There exists the problem of where to place reading in the middle grades. Reading is often a part of a young adolescent literacy program or an English/language arts program with teachers probably trained with a literacy perspective rather than a reading perspective. (See http://mgrn.evansville.edu/lit2006.htm for an article concerning the difference between young adolescent literacy and young adolescent reading.) It costs no more to provide reading classes than any other subject, but due to a variety of needs, most American middle grades students are enrolled in English/language arts classes with English/language arts trained teachers.  To add reading classes, schools need to have time in the schedule and, of course, they also need trained reading teachers.  There is no denying the difficulty in achieving this arrangement.

Another problem for young adolescents is the lack of current, appealing, high-interest and useful books and other reading materials in their classrooms, homes, and school libraries.  American school libraries purchase an average of about one-half book per student per year.  This ensures that many school libraries have a large number of books that do not appeal to today’s young adolescents. 

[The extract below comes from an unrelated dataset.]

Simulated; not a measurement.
{"formula": "LiAg2UCl8", "space_group": "P2/m", "property": "refractive index and optical absorption", "method": {"name": "r²SCAN+rVV10 by independent particles, moved to HSE06's gap, without excitons, local fields, phonons or spin–orbit coupling", "program": "dft", "known_error": "We have no test on magnets, and in our tests on 54 other crystals with direct gaps over 1.2 eV, it missed the refractive index measured below the gap by 3% on average."}, "notes": ["Spin–orbit coupling, which is left out, splits a partly filled f shell, and may change the gap and this spectrum markedly.", "The onsets share the error of HSE06's gap. We have no test on such magnets, and in our tests on four magnetic dioxides of actinides HSE06 missed the measured gap by 0.3 eV on average.", "The remaining notes are on the crystal's structure and ground state.", "A partly filled 5f shell has several states in r²SCAN, and a calculation can end in one that is up to 0.1 eV per atom above the lowest, with another gap and another ranking of the magnetic orders. In our tests against measurement, r²SCAN bound uranium's fluorides and chlorides too strongly, by 0.06 to 0.24 eV per atom, and most at its highest valences.", "The ground state's moments on uranium are the spins alone, without the orbital moments that spin–orbit coupling brings. The real moments on uranium, and their order, may be quite different, or they may vanish.", "r²SCAN puts the filled 5f levels of uranium too high and the empty ones too low, so the real gap may be much wider than r²SCAN's, as it was by 1.5 to 2 eV in our tests of three dioxides.", "With spin–orbit coupling a gap in r²SCAN+rVV10 is usually too narrow, so it needn't be nearer the real one than the gap without.", "r²SCAN+rVV10 can choose the wrong magnetic order, or give one to a crystal that really has none."], "caution": "Some of these results are doubtful; see the notes after them.", "structure": {"cell": {"a": 6.005, "b": 7.797, "c": 6.34, "beta": 93.94}, "sites": [["Li", "1a", 0, 0, 0], ["Ag", "2l", 0.5, 0.2225, 0.5], ["U", "1b", 0, 0.5, 0], ["Cl", "2m", 0.2418, 0, 0.3102], ["Cl", "2n", 0.2599, 0.5, 0.3361], ["Cl", "4o", 0.2338, 0.2671, 0.8451]], "relaxed_in": "r²SCAN+rVV10", "starting_structure": "a calculated one from the Alexandria database"}, "values": {"refractive_index_at_long_wavelengths": 2.13, "electronic_permittivity": 4.53, "refractive_index_at_589_nm": 2.43, "refractive_index_at_589_nm_by_polarisation": {"at 46° from a": 2.42, "at 42° from c": 2.47, "along b": 2.5}, "birefringence_at_long_wavelengths": 0.076, "birefringence_at_589_nm": 0.08, "abbe_number": null, "onset_of_direct_absorption_at_1_per_μm_eV": 1.81, "onset_above_band_gap_eV": 0.0, "onset_of_direct_absorption_at_10_per_μm_eV": 2.0, "direct_absorption_at_589_nm_per_μm": 9.8, "efficiency_of_an_ideal_solar_cell_0.5_μm_thick_by_direct_absorption_percent": 26.9}, "ground_state": {"method": "r²SCAN+rVV10", "program": "dft", "energy_above_hull_meV_per_atom": 57, "magnetic_order": "antiferromagnetic"}, "notes_on_the_results": {"notes": ["Every transition is moved up by 0.92 eV, which makes the least direct gap 1.81 eV, as in HSE06. That is also its band gap.", "The transition across r²SCAN+rVV10's least direct gap is weak: its Kane energy 2|p|²/m is 0.06 eV, as a mean over polarisations. That is summed over the 2 transitions within about 0.03 eV of the lowest. No transition at that point up to 3.0 eV higher has a mean Kane energy of 1 eV.", "Some polarisation reaches 1 per μm at 1.81 eV, and at 2.10 eV all of them do, a spread of 0.29 eV. The first polarisation lies at 43° from c and the last at 39° from a, 89° apart.", "Up to 9 eV, the mean ε₂, smoothed by 0.1 eV, has 5 peaks, of which the lowest in energy and the most prominent are 3.0 at 2.8 eV, 1.8 at 4.5 eV, 2.4 at 6.5 eV and 4.0 at 8.7 eV.", "Light of 589 nm lies above the direct gap, so the index there is the real part of a complex one, which we haven't tested and which can change fast with the wavelength. The mean index doesn't rise from 656 nm to 486, where it is 2.63 and 2.28, so it has no Abbe number.", "Sunlight (AM1.5G) offers 19.4 mA/cm² above the band gap of 1.81 eV, of which a film 500 nm thick on a mirror, with no reflection at its front, absorbs 19.3. With only the radiative loss of a perfect absorber with that gap, a film's efficiency would be 26.9%. That is as uncertain as the absorption near the edge.", "The shift exceeds the gap that it corrects, so the strength of the absorption near the edge is uncertain. Where that absorption is strong, the index is uncertain too, even at long wavelengths. In a magnet one shift for all transitions is crude, and those within an ion's own shell, which colour many such crystals, are missing. With uranium, spin–orbit coupling could lower the edge by anything from almost nothing to about 1.2 eV, and no value from this spectrum is corrected for that. If p, d or f levels of uranium form a band edge, spin–orbit coupling mixes them, which can brighten a weak or forbidden transition, though not one that parity forbids, and can shrink the spread between polarisations. r²SCAN+rVV10 misplaces the f levels of uranium, so the transitions from or to them are unreliable.", "The remaining notes are on the crystal's structure and ground state.", "The crystal's relaxation began in space group P-1 with 12 atoms in the primitive cell, and ended within 0.03 Å of the higher symmetry of space group P2/m.", "The crystal's strongest bonds, judged by their lengths, formed layers before its relaxation, and now form a three-dimensional network."]}, "run_times": {"this_property": ["HSE06 single point with band energies, 2 runs (24 atoms, 12 k-points, bands at 5 k-points, spin-polarised): 7.3 to 14 min each on 32 vCPUs (Intel Xeon).", "PBEsol+U single point, 2 runs (24 atoms, 6 k-points, spin-polarised): 69 to 70 s each on 4 vCPUs (Intel Xeon).", "PBEsol+U search for the lowest filling of the orbitals (24 atoms, 6 k-points, spin-polarised, light settings): 2.7 min on 4 vCPUs (Intel Xeon).", "r²SCAN+rVV10 single point with independent-particle optics, 2 runs (24 atoms, 72 k-points, spin-polarised): 3.1 min (1 k-point for the optics, 60 empty bands) and 71 min (132 empty bands, k·p interpolation between the k-points) on 16 vCPUs (Intel Xeon).", "Together these used 32 vCPU-hours."]}}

The Indiana University Center for Evaluation and Education Policy has tracked a program by the state of Indiana concerning book acquisitions and circulation. (http://mgrn.evansville.edu/Library%20Report%202006.pdf).   Circulation rose from a per student average of 33.8 in 1997 to 43.1 in 2002 as a result of a state program that provided matching funds for new books.  With the loss of funding for new books in 2002, the average circulation per student is now 32.7. 

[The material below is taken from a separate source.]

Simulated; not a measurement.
{"formula": "ThV2O6(SeO3)", "space_group": "Pbcm", "property": "electric field gradients and quadrupole couplings", "method": {"name": "r²SCAN", "program": "dft", "known_error": "In our tests on 74 crystals, 83 quadrupole couplings of various elements lay typically 10% from the measured ones, and within 25% four times in five, though small ones can be far off."}, "notes": ["The gradients are for atoms at rest. Vzz is the tensor's principal value of largest size. A coupling is the size of eQVzz/h, for the isotope's tabulated quadrupole moment Q (Stone, IAEA, INDC(NDS)-0833, 2021). A site's number counts its element's sites in the structure's order.", "Spin–orbit coupling is left out, which can move the gradients at and beside Th. In our tests it moved some heavy elements' by next to nothing, and Bi's in Bi₂Se₃ by over half.", "We haven't compared a gradient at Th with measurement, so the known error doesn't cover it.", "The remaining notes are on the crystal's structure and ground state.", "In our tests on thirteen oxides of pentavalent V, the gap in r²SCAN was from 13% narrower than the measured one to 30% wider, and more often wider."], "caution": "Some of these results are doubtful; see the notes after them.", "structure": {"cell": {"a": 6.873, "b": 14.521, "c": 7.153}, "sites": [["Th", "4d", 0.1457, 0.0458, 0.25], ["V", "4c", 0.4396, 0.25, 0], ["V", "4d", 0.1971, 0.7704, 0.25], ["Se", "4d", 0.307, 0.456, 0.25], ["O", "4c", 0.7227, 0.25, 0], ["O", "4d", 0.0268, 0.6905, 0.25], ["O", "4d", 0.1007, 0.8746, 0.25], ["O", "4d", 0.4791, 0.0117, 0.25], ["O", "4d", 0.4861, 0.7777, 0.25], ["O", "8e", 0.1745, 0.5105, 0.0749], ["O", "8e", 0.3028, 0.1597, 0.0475]], "relaxed_in": "r²SCAN", "starting_structure": "a measured one from the Crystallography Open Database"}, "values": {"sites": {"Th": {"Vzz_1e21_V_per_m2": -6.05, "asymmetry": 0.28, "isotope": "229Th", "quadrupole_coupling_size_MHz": 455, "highest_NQR_line_MHz": 135}, "V1": {"Vzz_1e21_V_per_m2": 3.43, "asymmetry": 0.35, "Vzz_axis": "at 78° to its shortest bond (to O)", "isotope": "51V", "quadrupole_coupling_size_MHz": 4.32, "highest_NQR_line_MHz": 0.913}, "V2": {"Vzz_1e21_V_per_m2": -5.11, "asymmetry": 0.2, "Vzz_axis": "towards a neighbouring O", "isotope": "51V", "quadrupole_coupling_size_MHz": 6.42, "highest_NQR_line_MHz": 1.37}, "Se": {"Vzz_1e21_V_per_m2": -34.8, "asymmetry": 0.14}, "O1": {"Vzz_1e21_V_per_m2": -4.8, "asymmetry": 0.92, "isotope": "17O", "quadrupole_coupling_size_MHz": 2.97, "highest_NQR_line_MHz": 0.796}, "O2": {"Vzz_1e21_V_per_m2": -3.89, "asymmetry": 0.32, "isotope": "17O", "quadrupole_coupling_size_MHz": 2.41, "highest_NQR_line_MHz": 0.709}, "O3": {"Vzz_1e21_V_per_m2": -3.39, "asymmetry": 0.24, "isotope": "17O", "quadrupole_coupling_size_MHz": 2.1, "highest_NQR_line_MHz": 0.623}, "O4": {"Vzz_1e21_V_per_m2": 13.4, "asymmetry": 0.18, "isotope": "17O", "quadrupole_coupling_size_MHz": 8.3, "highest_NQR_line_MHz": 2.47}, "O5": {"Vzz_1e21_V_per_m2": 4.01, "asymmetry": 0.98, "isotope": "17O", "quadrupole_coupling_size_MHz": 2.48, "highest_NQR_line_MHz": 0.659}, "O6": {"Vzz_1e21_V_per_m2": 12.7, "asymmetry": 0.25, "isotope": "17O", "quadrupole_coupling_size_MHz": 7.83, "highest_NQR_line_MHz": 2.32}, "O7": {"Vzz_1e21_V_per_m2": -3.88, "asymmetry": 0.19, "isotope": "17O", "quadrupole_coupling_size_MHz": 2.4, "highest_NQR_line_MHz": 0.716}}}, "ground_state": {"method": "r²SCAN", "program": "dft", "energy_above_hull_meV_per_atom": 6, "magnetic_order": "none"}, "notes_on_the_results": {"notes": ["By Löwdin's projections, V1's d orbitals hold 3.21 electrons, and dxy + dx²−y² − (dxz + dyz)/2 − dz² is +0.18, with z along the axis of Vzz; V2's d orbitals hold 3.21 electrons, and dxy + dx²−y² − (dxz + dyz)/2 − dz² is −0.17, with z along the axis of Vzz. These counts move charge from anions to cations, so they compare only between sites with like neighbours, and to about 0.03 electron. A positive imbalance makes Vzz more positive, but uneven p orbitals, which aren't counted, often outweigh it.", "Where the asymmetry is near 1, Vzz's sign and axis say little."]}, "run_times": {"this_property": ["r²SCAN single point with electric field gradients (52 atoms, 60 k-points): 25 s on 16 vCPUs (AMD EPYC).", "r²SCAN single point (52 atoms, 60 k-points): 37 s on 16 vCPUs (AMD EPYC).", "Together these used 17 vCPU-minutes."]}}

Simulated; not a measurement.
{"formula": "KMnTiS3", "space_group": "P-1", "property": "orbital make-up of the electronic states", "method": {"name": "r²SCAN, with Löwdin's projections of the states", "program": "our DFT code", "known_error": "In our tests on 61 crystals, our DFT code and VASP agreed within 0.05 eV on a centre and 1 point on a share nine times in ten, but another choice of orbitals often changes a share by 10 to 60% of itself, and typically moves a centre by 0.1 eV, or by 0.3 for an early metal's d and 0.7 for a metal's p."}, "notes": ["Our DFT code projects the states on free atoms' orbitals, made orthogonal by Löwdin's method, and our own script averages over energy, so counts and shares are approximate.", "A shell's centre is the mean energy of the middle 80% of its filled states, over all its element's atoms, and its marks are the means around their 10% and 90% points. Its count includes its share of the bonds, so a formally empty shell has one too.", "Energies are from the valence-band top, and states are counted down to −12 eV, or −17 for K 3p, Ti 3d and S 3p. A shell may have gaps between its marks, so its centre is a mean and needn't be a level. Weight in a distant band can pull a mark far out, and the centre too.", "The shares of the highest filled and the lowest empty state are means over any states that are degenerate with them. Those within 0.3 eV can differ, since a flatter band nearby can outweigh that state.", "The rest of the states lies in shells that aren't named, such as most elements' outer s, or in no orbital, as between the atoms. Most metals' empty p shells aren't projected on, so their neighbours' counts and shares take in part of that weight.", "The remaining notes are on the crystal's structure and ground state.", "r²SCAN can choose the wrong magnetic order, or give one to a crystal that really has none."], "caution": "The crystal's structure or ground state is in some doubt; see the notes after the results.", "values": {"filled_shells": {"K 3p": {"electrons_per_atom": 6.0, "centre_eV": -14.48, "lower_mark_eV": -14.7, "upper_mark_eV": -14.1}, "Mn 3d": {"electrons_per_atom": 5.4, "centre_eV": -2.98, "lower_mark_eV": -4.8, "upper_mark_eV": -1.0}, "Ti 3d": {"electrons_per_atom": 2.7, "centre_eV": -2.6, "lower_mark_eV": null, "upper_mark_eV": -0.2}, "S 3p": {"electrons_per_atom": 4.9, "centre_eV": -3.6, "lower_mark_eV": -5.2, "upper_mark_eV": -1.6}}, "shares_within_0.3_eV_of_the_valence_band_top_percent": {"Ti 3d": 68, "Mn 3d": 15, "S 3p": 14, "the rest": 3}, "shares_within_0.3_eV_of_the_conduction_band_bottom_percent": {"Ti 3d": 71, "Mn 3d": 12, "S 3p": 11, "the rest": 6}, "shares_of_the_highest_filled_state_percent": {"Ti 3d": 65, "S 3p": 17, "Mn 3d": 15, "the rest": 3}, "shares_of_the_lowest_empty_state_percent": {"Ti 3d": 79, "S 3p": 7, "Mn 3d": 6, "the rest": 8}}, "structure": {"cell": {"a": 7.377, "b": 7.398, "c": 10.469, "alpha": 69.49, "beta": 84.59, "gamma": 75.19}, "sites": [["K", "2i", 0.4856, 0.0057, 0.2522], ["K", "2i", 0.4872, 0.5027, 0.2478], ["Mn", "2i", 0.0677, 0.3538, 0.7446], ["Mn", "2i", 0.0723, 0.8529, 0.761], ["Ti", "1a", 0, 0, 0], ["Ti", "1c", 0, 0.5, 0], ["Ti", "2i", 0.002, 0.2456, 0.5107], ["S", "2i", 0.122, 0.3452, 0.2502], ["S", "2i", 0.1306, 0.8459, 0.2489], ["S", "2i", 0.2293, 0.9219, 0.5522], ["S", "2i", 0.2299, 0.2163, 0.9493], ["S", "2i", 0.2342, 0.4241, 0.5435], ["S", "2i", 0.2398, 0.7105, 0.9584]], "relaxed_in": "r²SCAN", "starting_structure": "a calculated one from the Alexandria database"}, "ground_state": {"method": "r²SCAN", "program": "our DFT code", "energy_above_hull_meV_per_atom": 56, "magnetic_order": "ferrimagnetic", "kind_of_order_is_decided_in_this_method": false}, "notes_on_the_results": {"notes": ["Part of Ti 3d lies far down, among the s bands, which pull its lower mark down to −6.9 eV, so that isn't given as a value.", "The highest energy at which K 3p holds most of the states is −14.28 eV, with no empty range between that and the next filled states.", "The remaining notes are on the crystal's structure and ground state.", "The crystal's relaxation began in space group Cmcm with 12 atoms in the primitive cell, and didn't keep that symmetry.", "The magnetic order is undecided, since the runs disagree on how the lowest states rank.", "Against the structure on which the magnetic orders were first compared, the lowest one's relaxation shifts atoms by up to 0.11 Å.", "Calculated moments can open a gap as narrow as this crystal's in one that is really a metal, as r²SCAN's do in TaSe₂, though a real gap may also be wider."]}, "run_times": {"this_property": ["Our DFT code, r²SCAN single point with density of states (24 atoms, 60 k-points, 432-point k-mesh for the density of states, spin-polarised): 8.9 min on 16 vCPUs (Intel Xeon)."]}}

            School libraries are important for potential dropouts because many do not have access to newspapers in their homes, do not have public library cards, and rarely if ever purchase books at a bookstore.  These students may be reading several reading grade levels below their grade placement, so school libraries should have many high interest/low readability books and should provide lots of opportunities for potential dropouts to become engaged with the books.  For a list of middle grades high interest/low readability books, see (http://mgrn.evansville.edu/vocabulary.htm).

If we want to increase our national high school graduation rate, we absolutely must empower our students with strong reading skills. We must revitalize the quality of middle school reading programs. We must renew efforts by schools systems and college teacher preparation programs to ensure that middle grades students have positive reading experiences with skilled reading teachers. To let middle school reading programs slip away would be a mistake that would haunt us for generations to come. We must not let this happen.